(CNN)Toss the orange rinds, banana peels and other produce scraps into the compost bin. Mix, repeat.
For some, composting is done without a second thought. For others, it's a confusing process that may not seem worth the hassle.
Composting is one of many ways people can reduce their negative impact on the planet, but is it worth the effort?
In short, yes, but only if you do it right.
This food recycling process does not have as great an impact as other climate-saving measures such as throwing away less food, but it's still an important practice, said Dana Gunders, executive director at ReFED, a nonprofit that focuses on how to reduce food waste in the United States.
Food scraps produce harmful greenhouse gases in a landfill and little to none in a compost pile, Gunders said.
Food waste accounted for 24% of trash sent to landfills -- that volume is more than any other type of everyday garbage material, according to a 2018 report from the United States Environmental Protection Agency.
There will always be food scraps like banana peels, so you can prevent nutrients from being lost in the landfill by composting and using the soil in your backyard, Gunders said. When you compost, the nutrients return to the soil for further use. When it goes to a landfill, the nutrients are trapped among the trash and doesn't help anything grow.
"When you add up those scraps around the country, it's quite a lot of material," she said.
What is composting?
The art of composting involves mixing the correct ratios of organic matter like food and yard waste with nitrogen, carbon, moisture (like water), and air to accelerate the decomposition of unwanted scraps. That's according to Sally Brown, research associate professor in the School of Forest Resources at the University of Washington in Seattle.
This environment lets microbes eat the compost contents quickly, turning it into very fertile soil, she said.
It takes anywhere from four to six months for the matter to decompose. A compost pile needs to heat up to about 131 degrees Fahrenheit (55 degrees Celsius) to decompose properly, so in warmer climates like Florida it takes less time to break down than in colder climates like Seattle, according to Brown.
The soil can be used to grow new plants or to nourish plants already growing, which completes the food cycle, she said.
In her garden, she frequently uses homemade composted soil to feed her vegetable plants. "You never question it once you get your hands in that dirt, you see how beautiful it feels, see the worms squiggling around and then see how productive your soil is," Brown said.
Don't forget the oxygen
Composting has gotten a bad rap for smelling, but it shouldn't stink if done correctly, according to Brown.
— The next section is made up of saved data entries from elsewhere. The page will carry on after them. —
O 15.246 -1.728 -10.453
O 19.978 -1.727 -10.452
O 24.718 -1.729 -10.453
O 17.921 1.73 -10.452
O 22.661 1.729 -10.451
O 19.982 3.368 -10.452
O 17.924 6.824 -10.452
O 17.948 -8.436 -10.428
O 19.957 -6.852 -10.427
O 15.245 -6.821 -10.449
O 17.918 -3.373 -10.448
O 10.509 -1.724 -10.449
O 13.183 1.727 -10.45
O 15.242 3.371 -10.45
O 17.834 -5.995 -9.158
O 15.341 -4.187 -9.187
O 20.079 -4.188 -9.183
O 13.089 -0.908 -9.187
O 17.826 -0.9 -9.182
O 22.567 -0.902 -9.182
O 10.599 0.896 -9.16
O 15.34 0.907 -9.181
O 20.078 0.905 -9.18
O 24.828 0.909 -9.189
O 13.074 4.191 -9.186
O 17.826 4.194 -9.181
O 22.564 4.192 -9.182
O 15.337 6.001 -9.182
O 20.078 5.998 -9.182
O 17.826 9.286 -9.185
Cr 18.953 -7.638 -8.911
Ti 14.213 -2.546 -8.87
Ti 18.947 -2.54 -8.87
Ti 23.691 -2.545 -8.874
Ti 14.21 2.547 -8.868
Ti 18.951 2.55 -8.871
Ti 23.692 2.553 -8.868
Ti 18.955 7.64 -8.87
Ti 11.847 -5.096 -8.071
Ti 16.595 -5.092 -8.079
Ti 7.122 0.011 -8.08
Ti 11.833 -0.001 -8.08
Ti 16.583 0.003 -8.071
Ti 21.324 0.003 -8.073
Ti 11.84 5.102 -8.079
Ti 16.581 5.097 -8.072
O 15.453 -6.735 -7.761
O 12.971 -3.455 -7.762
O 17.709 -3.439 -7.76
O 10.719 -1.657 -7.761
O 15.458 -1.64 -7.762
O 20.197 -1.642 -7.762
O 12.974 1.642 -7.76
O 17.708 1.647 -7.76
O 22.452 1.643 -7.758
O 8.256 1.694 -7.81
O 10.691 3.395 -7.814
O 15.452 3.456 -7.759
O 20.196 3.451 -7.761
O 12.963 6.733 -7.771
O 17.707 6.74 -7.762
O 15.462 8.556 -7.771
O 15.576 -9.366 -6.503
O 12.875 -5.918 -6.491
O 17.61 -5.895 -6.482
O 10.815 -4.281 -6.49
O 15.549 -4.269 -6.491
O 20.289 -4.286 -6.498
O 8.141 -0.811 -6.498
O 12.882 -0.83 -6.489
O 17.613 -0.816 -6.49
O 22.355 -0.825 -6.493
O 10.82 0.799 -6.481
O 15.553 0.822 -6.491
O 20.294 0.818 -6.491
O 12.851 4.27 -6.504
O 17.61 4.278 -6.491
O 15.548 5.922 -6.494
Zr 16.596 -7.631 -6.099
Zr 11.848 -2.551 -6.082
Zr 16.579 -2.544 -6.082
Zr 21.317 -2.55 -6.09
Zr 11.834 2.535 -6.098
Zr 16.582 2.549 -6.082
Zr 21.32 2.549 -6.081
Zr 16.584 7.649 -6.093
Zr 9.475 -5.095 -5.209
Zr 14.219 -5.097 -5.212
Zr 4.75 0.005 -5.224
Zr 9.476 -0.005 -5.202
Zr 14.211 0.002 -5.21
Zr 18.952 0.002 -5.21
Zr 9.477 5.104 -5.201
Zr 14.202 5.093 -5.224
O 13.188 -8.466 -4.806
O 10.506 -6.823 -4.8
O 15.249 -6.826 -4.807
O 8.444 -3.366 -4.807
O 13.185 -3.371 -4.799
O 17.921 -3.359 -4.799
O 5.769 -1.725 -4.811
O 10.506 -1.735 -4.799
O 15.243 -1.725 -4.799
O 19.982 -1.727 -4.806
O 8.449 1.73 -4.814
O 13.179 1.73 -4.807
O 17.92 1.729 -4.8
O 10.502 3.368 -4.817
O 15.239 3.371 -4.806
O 13.182 6.824 -4.811
O 13.088 -6.002 -3.53
O 10.598 -4.196 -3.527
O 15.341 -4.19 -3.531
O 8.348 -0.906 -3.531
O 13.087 -0.905 -3.531
O 17.829 -0.898 -3.528
O 5.863 0.903 -3.535
O 10.601 0.905 -3.53
O 15.34 0.909 -3.529
O 20.078 0.907 -3.532
O 8.351 4.194 -3.531
O 13.09 4.196 -3.535
O 17.825 4.192 -3.532
O 10.604 6.007 -3.531
O 15.335 5.997 -3.541
O 13.093 9.294 -3.543
Ti 14.214 -7.644 -3.223
Ti 9.473 -2.55 -3.221
Ti 14.213 -2.547 -3.22
Ti 18.952 -2.542 -3.22
Ti 9.475 2.55 -3.227
Ti 14.212 2.551 -3.222
Ti 18.951 2.55 -3.22
Ti 14.214 7.647 -3.229
Ti 7.102 -5.096 -2.427
Ti 11.844 -5.099 -2.42
Ti 2.376 0.003 -2.428
Ti 7.106 0.002 -2.424
Ti 11.845 0 -2.422
Ti 16.585 0.007 -2.42
Ti 7.108 5.1 -2.422
Ti 11.849 5.1 -2.424
O 10.717 -6.744 -2.105
O 8.228 -3.454 -2.116
O 12.968 -3.455 -2.11
O 5.981 -1.645 -2.117
O 10.717 -1.646 -2.111
O 15.46 -1.639 -2.112
O 3.494 1.648 -2.109
O 8.231 1.647 -2.117
O 12.972 1.643 -2.113
O 17.711 1.65 -2.104
O 5.981 3.455 -2.113
O 10.721 3.454 -2.119
O 15.458 3.451 -2.109
O 8.235 6.744 -2.111
O 12.972 6.745 -2.117
O 10.724 8.552 -2.117
O 10.819 -9.375 -0.84
O 8.134 -5.913 -0.839
O 12.871 -5.92 -0.837
O 6.073 -4.275 -0.849
O 10.812 -4.288 -0.831
O 15.555 -4.271 -0.842
O 3.403 -0.82 -0.849
O 8.136 -0.821 -0.843
O 12.872 -0.824 -0.842
O 17.616 -0.807 -0.831
O 6.078 0.82 -0.844
O 10.816 0.821 -0.843
O 15.558 0.825 -0.836
O 8.136 4.277 -0.843
O 12.876 4.278 -0.844
O 10.817 5.918 -0.843
Zr 11.842 -7.646 -0.428
Zr 11.838 -2.554 -0.434
Zr 7.107 -2.55 -0.438
Zr 16.59 -2.539 -0.436
Zr 7.104 2.549 -0.435
Zr 11.847 2.549 -0.437
Zr 16.587 2.552 -0.426
Zr 11.845 7.648 -0.439

Cr in place of one Ti atom (CrO128Ti31Zr32, charge -1, atomic moments summing to 2.7 μB), loosely relaxed in r2SCAN:
192
Lattice="9.4759 10.1929 0 9.4759 -10.1929 0 9.4759 0 -11.2964" pbc="T T T"
Zr 14.213 -5.093 -10.855
Zr 14.216 -0.003 -10.856
Zr 18.95 0.001 -10.86
Zr 23.693 -0.005 -10.852
Zr 14.21 5.101 -10.851
Zr 18.955 5.096 -10.86
Zr 18.947 -5.096 -10.85
Zr 9.481 -0.001 -10.85
O 17.902 -8.478 -10.452
O 15.239 -6.825 -10.46
O 20.001 -6.814 -10.452
O 13.182 -3.366 -10.456
O 17.923 -3.361 -10.458
O 22.657 -3.371 -10.451
O 10.503 -1.737 -10.458
O 15.246 -1.731 -10.456
O 19.984 -1.724 -10.455
O 24.722 -1.726 -10.451
O 13.188 1.727 -10.46
O 17.922 1.73 -10.456
O 22.656 1.726 -10.457
O 15.247 3.369 -10.457
O 19.982 3.366 -10.456
O 17.919 6.819 -10.454
O 17.811 -5.979 -9.192
O 15.338 -4.188 -9.188
O 20.068 -4.185 -9.183
O 13.091 -0.909 -9.189
O 17.826 -0.899 -9.187
O 22.561 -0.899 -9.182
O 10.617 0.881 -9.192
O 15.344 0.9 -9.189
O 20.077 0.907 -9.186
O 24.804 0.912 -9.185
O 13.098 4.183 -9.185
O 17.828 4.189 -9.187
O 22.56 4.197 -9.189
O 15.343 5.994 -9.182
O 20.078 5.995 -9.186
O 17.835 9.28 -9.183
Cr 18.95 -7.646 -8.996
Ti 14.214 -2.548 -8.872
Ti 18.956 -2.547 -8.871
Ti 18.952 2.549 -8.872
Ti 23.693 2.543 -8.876
Ti 14.209 2.554 -8.875
Ti 18.946 7.645 -8.871
Ti 23.688 -2.549 -8.844
Ti 11.847 -5.095 -8.078
Ti 16.601 -5.101 -8.089
Ti 11.828 0.004 -8.09
Ti 16.582 0.001 -8.078
Ti 21.324 0.006 -8.077
Ti 7.166 0.069 -8.064
Ti 11.783 5.025 -8.064
Ti 16.581 5.092 -8.078
O 15.45 -6.739 -7.769
O 12.97 -3.454 -7.765
O 17.708 -3.442 -7.766
O 10.72 -1.655 -7.766
O 15.459 -1.642 -7.766
O 20.194 -1.636 -7.764
O 12.977 1.642 -7.769
O 17.71 1.644 -7.764
O 22.443 1.648 -7.763
O 15.46 3.448 -7.764
O 20.195 3.452 -7.764
O 12.974 6.747 -7.756
O 17.709 6.732 -7.763
O 15.451 8.539 -7.755
O 8.207 1.62 -7.746
O 10.743 3.472 -7.745
O 15.551 -9.379 -6.491
O 12.875 -5.915 -6.494
O 17.608 -5.906 -6.495
O 10.817 -4.278 -6.493
O 15.548 -4.268 -6.493
O 20.28 -4.262 -6.493
O 8.146 -0.837 -6.493
O 12.88 -0.829 -6.494
O 17.612 -0.819 -6.493
O 22.345 -0.808 -6.491
O 10.82 0.807 -6.496
O 15.553 0.819 -6.495
O 20.287 0.825 -6.495
O 12.875 4.28 -6.491
O 17.617 4.271 -6.495
O 15.559 5.903 -6.491
Zr 16.603 -7.652 -6.118
Zr 21.333 -2.554 -6.103
Zr 11.849 -2.547 -6.087
Zr 16.579 -2.549 -6.087
Zr 16.583 2.546 -6.088
Zr 11.823 2.554 -6.118
Zr 21.32 2.551 -6.088
Zr 16.569 7.649 -6.102
Zr 9.473 -5.09 -5.216
Zr 14.226 -5.103 -5.22
Zr 4.739 0.002 -5.215
Zr 9.474 0.002 -5.22
Zr 14.202 0.007 -5.22
Zr 18.955 -0.006 -5.216
Zr 9.477 5.094 -5.219
Zr 14.211 5.094 -5.216
O 13.181 -8.465 -4.804
O 10.504 -6.822 -4.805
O 15.245 -6.836 -4.815
O 8.442 -3.365 -4.808
O 13.186 -3.373 -4.805
O 17.923 -3.369 -4.805
O 5.766 -1.73 -4.801
O 10.505 -1.728 -4.805
O 15.241 -1.723 -4.806
O 19.985 -1.732 -4.809
O 8.446 1.731 -4.801
O 13.182 1.739 -4.814
O 17.923 1.725 -4.805
O 10.505 3.365 -4.801
O 15.246 3.368 -4.805
O 13.185 6.826 -4.801
O 13.09 -5.999 -3.536
O 10.601 -4.192 -3.535
O 15.342 -4.192 -3.536
O 8.351 -0.903 -3.536
O 13.087 -0.904 -3.537
O 17.828 -0.904 -3.536
O 5.863 0.903 -3.533
O 10.599 0.902 -3.535
O 15.339 0.903 -3.536
O 20.079 0.906 -3.537
O 8.352 4.194 -3.535
O 13.089 4.194 -3.533
O 17.825 4.191 -3.538
O 10.601 6 -3.536
O 15.339 6 -3.535
O 13.089 9.288 -3.534
Ti 14.219 -7.639 -3.232
Ti 9.474 -2.548 -3.227
Ti 14.214 -2.547 -3.23
Ti 18.954 -2.547 -3.228
Ti 9.475 2.549 -3.225
Ti 14.208 2.545 -3.232
Ti 18.951 2.549 -3.227
Ti 14.213 7.645 -3.224
Ti 7.105 -5.1 -2.427
Ti 11.847 -5.094 -2.424
Ti 2.372 0.005 -2.427
Ti 7.109 0.003 -2.428
Ti 11.843 -0.002 -2.426
Ti 16.583 -0.001 -2.425
Ti 7.11 5.101 -2.426
Ti 11.845 5.096 -2.428
O 10.721 -6.741 -2.118
O 8.231 -3.454 -2.118
O 12.97 -3.45 -2.117
O 5.982 -1.643 -2.116
O 10.719 -1.646 -2.116
O 15.458 -1.646 -2.118
O 3.497 1.645 -2.121
O 8.232 1.643 -2.115
O 12.967 1.644 -2.118
O 17.707 1.646 -2.118
O 5.985 3.453 -2.119
O 10.719 3.453 -2.115
O 15.455 3.451 -2.121
O 8.234 6.743 -2.115
O 12.97 6.74 -2.116
O 10.722 8.55 -2.119
O 10.816 -9.372 -0.848
O 8.136 -5.918 -0.848
O 12.878 -5.915 -0.848
O 6.076 -4.28 -0.847
O 10.815 -4.281 -0.843
O 15.557 -4.278 -0.845
O 3.4 -0.817 -0.848
O 8.137 -0.821 -0.848
O 12.871 -0.819 -0.846
O 17.614 -0.816 -0.844
O 6.079 0.818 -0.847
O 10.813 0.82 -0.848
O 15.55 0.817 -0.848
O 8.14 4.276 -0.848
O 12.874 4.278 -0.847
O 10.816 5.917 -0.848
Zr 11.848 -7.644 -0.438
Zr 7.106 -2.55 -0.44
Zr 11.847 -2.553 -0.431
Zr 16.58 -2.544 -0.431
Zr 7.106 2.549 -0.439
Zr 11.846 2.548 -0.439
Zr 16.579 2.547 -0.438
Zr 11.846 7.647 -0.44

One interstitial Ni atom (NiO64Ti16Zr16, charge +2, atomic moments summing to 1.9 μB), loosely relaxed in r2SCAN:
97
Lattice="-9.4759 0 5.6482 -9.4759 0 -5.6482 0 -10.1929 5.6482" pbc="T T T"
O -10.617 -0.9 -3.564
Ti -9.539 -2.566 -3.267
Ti -7.338 -0.046 -2.479
O -10.722 -3.464 -2.132
O -12.977 -1.636 -2.114
O -8.272 -1.642 -2.106
O -10.846 -5.933 -0.868
O -12.884 -4.268 -0.876
O -8.117 -4.246 -0.868
O -10.814 -0.82 -0.871
O -15.58 -0.824 -0.848
O -6.025 -0.778 -0.824
Zr -11.852 -2.549 -0.451
Zr -7.071 -2.533 -0.436
Zr -9.489 -10.176 0.409
Zr -14.229 -5.101 0.378
Zr -9.481 -5.089 0.362
Zr -4.735 -5.078 0.379
Zr -9.473 -0.005 0.408
O -10.54 -8.458 0.827
O -13.203 -6.806 0.848
O -8.467 -6.81 0.817
O -15.254 -3.369 0.829
O -10.494 -3.366 0.817
O -5.757 -3.371 0.847
O -17.917 -1.689 0.845
O -13.203 -1.722 0.819
O -8.42 -1.72 0.828
O -3.695 -1.741 0.859
O -8.394 -9.258 2.056
O -15.35 -5.968 2.094
O -10.61 -5.98 2.077
O -5.874 -5.992 2.073
O -17.838 -4.173 2.08
O -13.089 -4.186 2.073
O -8.352 -4.198 2.077
O -3.612 -4.209 2.095
O -15.357 -0.855 2.131
O -10.569 -0.92 2.056
O -13.079 -9.243 2.151
O -5.884 -0.934 2.152
Ti -4.781 -7.54 2.348
Ti -14.18 -2.642 2.349
Ti -9.531 -7.583 2.387
Ti -9.432 -2.597 2.388
Ti -14.246 -7.566 2.452
Ti -4.72 -2.612 2.453
Ti -11.828 -10.189 3.231
Ti -11.817 -5.077 3.225
Ti -7.147 -5.106 3.224
Ti -2.38 -5.132 3.208
Ti -16.585 -5.047 3.208
Ni -4.743 -10.186 3.524
O -5.958 -8.567 3.496
O -15.461 -8.542 3.533
O -10.711 -8.533 3.524
O -17.717 -6.715 3.516
O -12.976 -6.703 3.544
O -8.235 -6.739 3.505
O -3.506 -6.741 3.521
O -5.986 -3.475 3.544
O -15.456 -3.437 3.522
O -10.727 -3.44 3.505
O -13.004 -1.61 3.496
O -8.251 -1.645 3.524
O -8.152 -9.373 4.744
O -10.809 -0.806 4.744
O -17.625 -9.357 4.777
O -12.859 -9.355 4.8
O -3.462 -9.401 4.824
O -15.554 -5.91 4.772
O -10.811 -5.898 4.769
O -6.089 -5.937 4.763
O -8.153 -4.28 4.769
O -12.874 -4.241 4.763
Zr -7.094 -7.66 5.185
Zr -16.587 -7.629 5.197
Zr -11.829 -7.638 5.199
Zr -2.417 -7.645 5.213
Zr -11.869 -2.519 5.184
Zr -7.135 -2.542 5.199
Zr -14.22 -10.186 6.019
Zr -9.48 -5.09 6.073
Zr -4.743 -10.187 6.323
O -15.232 -8.454 6.465
O -10.519 -8.489 6.492
O -5.789 -8.436 6.507
O -13.181 -6.807 6.478
O -8.448 -6.83 6.463
O -10.513 -3.348 6.462
O -8.345 -9.28 7.731
O -10.6 -6.007 7.728
O -13.081 -9.321 7.78
Ti -9.426 -7.611 8.029
Ti -11.624 -10.135 8.82
Ti -7.138 -10.183 8.878
O -10.69 -8.537 9.19

One interstitial Ni atom (NiO64Ti16Zr16, charge +4), loosely relaxed in r2SCAN:
97
Lattice="-9.4759 0 5.6482 -9.4759 0 -5.6482 0 -10.1929 5.6482" pbc="T T T"
O -10.576 -0.863 -3.52
Ti -9.523 -2.523 -3.248
Ti -11.904 -0.087 -2.39
Ti -7.136 -0.165 -2.324
O -10.721 -3.426 -2.096
O -12.969 -1.675 -2.096
O -8.244 -1.641 -2.064
O -8.111 -4.262 -0.863
O -15.58 -0.84 -0.861
O -6.07 -0.811 -0.851
O -10.762 -5.923 -0.834
O -12.847 -4.272 -0.831
O -10.843 -0.829 -0.83
Zr -11.845 -2.55 -0.355
Zr -7.094 -2.573 -0.363
Zr -9.464 -10.176 0.403
Zr -14.222 -5.094 0.423
Zr -9.408 -5.107 0.427
Zr -4.752 -5.121 0.402
Zr -9.468 -0.008 0.424
Zr -4.685 -0.008 0.457
O -10.456 -3.415 0.841
O -13.233 -1.685 0.84
O -10.494 -8.45 0.884
O -8.278 -6.898 0.851
O -13.168 -6.814 0.862
O -15.252 -3.379 0.872
O -5.775 -3.444 0.892
O -3.698 -1.773 0.861
O -17.914 -1.657 0.893
O -8.437 -1.722 0.874
O -13.058 -9.302 2.099
O -8.247 -9.142 2.134
Ni -7.108 -7.646 2.111
O -5.968 -6.152 2.134
O -15.345 -6.009 2.089
O -10.616 -6.008 2.077
O -13.076 -4.161 2.107
O -8.333 -4.207 2.113
O -3.638 -4.237 2.128
O -17.828 -4.133 2.076
O -5.861 -0.967 2.076
O -15.358 -0.894 2.112
O -10.614 -0.94 2.108
Ti -14.164 -7.64 2.392
Ti -9.479 -2.578 2.419
Ti -4.691 -2.577 2.4
Ti -14.212 -2.521 2.417
Ti -4.448 -7.669 2.454
Ti -9.766 -7.624 2.453
Ti -11.891 -5.072 3.235
Ti -16.548 -4.997 3.16
Ti -7.142 -0.104 3.16
Ti -11.8 -0.03 3.237
Ti -2.309 -5.013 3.258
Ti -7.079 -4.935 3.324
O -6.05 -8.445 3.396
O -8.165 -6.849 3.397
O -15.421 -8.614 3.47
O -17.747 -6.68 3.469
O -12.972 -6.738 3.548
O -10.725 -3.477 3.547
O -12.966 -1.626 3.547
O -10.764 -8.59 3.592
O -3.451 -6.703 3.592
O -5.97 -3.46 3.584
O -15.446 -3.418 3.553
O -8.244 -1.683 3.554
O -17.635 -9.397 4.747
O -15.532 -5.896 4.747
O -12.929 -9.371 4.814
O -8.118 -9.363 4.81
O -3.44 -9.321 4.76
Zr -16.583 -7.646 4.84
O -10.773 -5.975 4.759
O -6.097 -5.932 4.81
O -12.864 -4.307 4.807
O -8.146 -4.292 4.796
O -10.824 -0.795 4.807
Zr -11.855 -7.669 5.217
Zr -2.363 -7.625 5.216
Zr -11.845 -2.549 5.181
Zr -7.108 -7.647 5.31
Zr -7.122 -2.53 5.285
Zr -14.281 -10.185 6.076
Zr -9.53 -5.092 6.105
O -10.521 -8.48 6.508
O -5.73 -8.488 6.465
O -15.414 -8.395 6.499
O -13.196 -6.843 6.534
O -8.484 -6.805 6.466
O -10.516 -3.328 6.509
O -13.075 -9.285 7.727
O -8.346 -9.284 7.738
O -10.632 -5.991 7.748
Ti -9.527 -7.654 8.039
O -10.718 -8.556 9.197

When a compost pile isn't properly aerated, it's because it's anaerobic, meaning oxygen isn't reaching the pile, she said.
The same phenomenon occurs with something everyone is familiar with -- farts. "Your intestinal tract is generally anaerobic, and the gases that come out when you fart are not dissimilar from the gases in a compost pile," she said.
If a compost pile is anaerobic, there are more serious consequences than the stench.
When a pile doesn't have oxygen, it emits methane, a harmful greenhouse gas, according to the United States Composting Council.
This is one of the reasons why landfills harm the environment. The waste in landfills is stored under anaerobic conditions because the trash is tightly compacted with little space for oxygen, so the organic material in them creates multiple gases, half of which is methane, according to the United States Environmental Protection Agency.
Methane is an incredibly potent greenhouse that has around 80 times more warming power than carbon dioxide in its first couple of decades in the atmosphere. And it's responsible for about a third of the climate crisis, according to the United Nations Environment Programme. US landfills released about 109.3 million metrics tons of the carbon dioxide equivalent of methane in 2020, which is around 16.8% of US methane emissions created by humans, according to the EPA.
US landfills released about 109.3 million metrics tons of the carbon dioxide equivalent of methane in 2020, which is around 16.8% of US methane emissions created by humans, according to the EPA.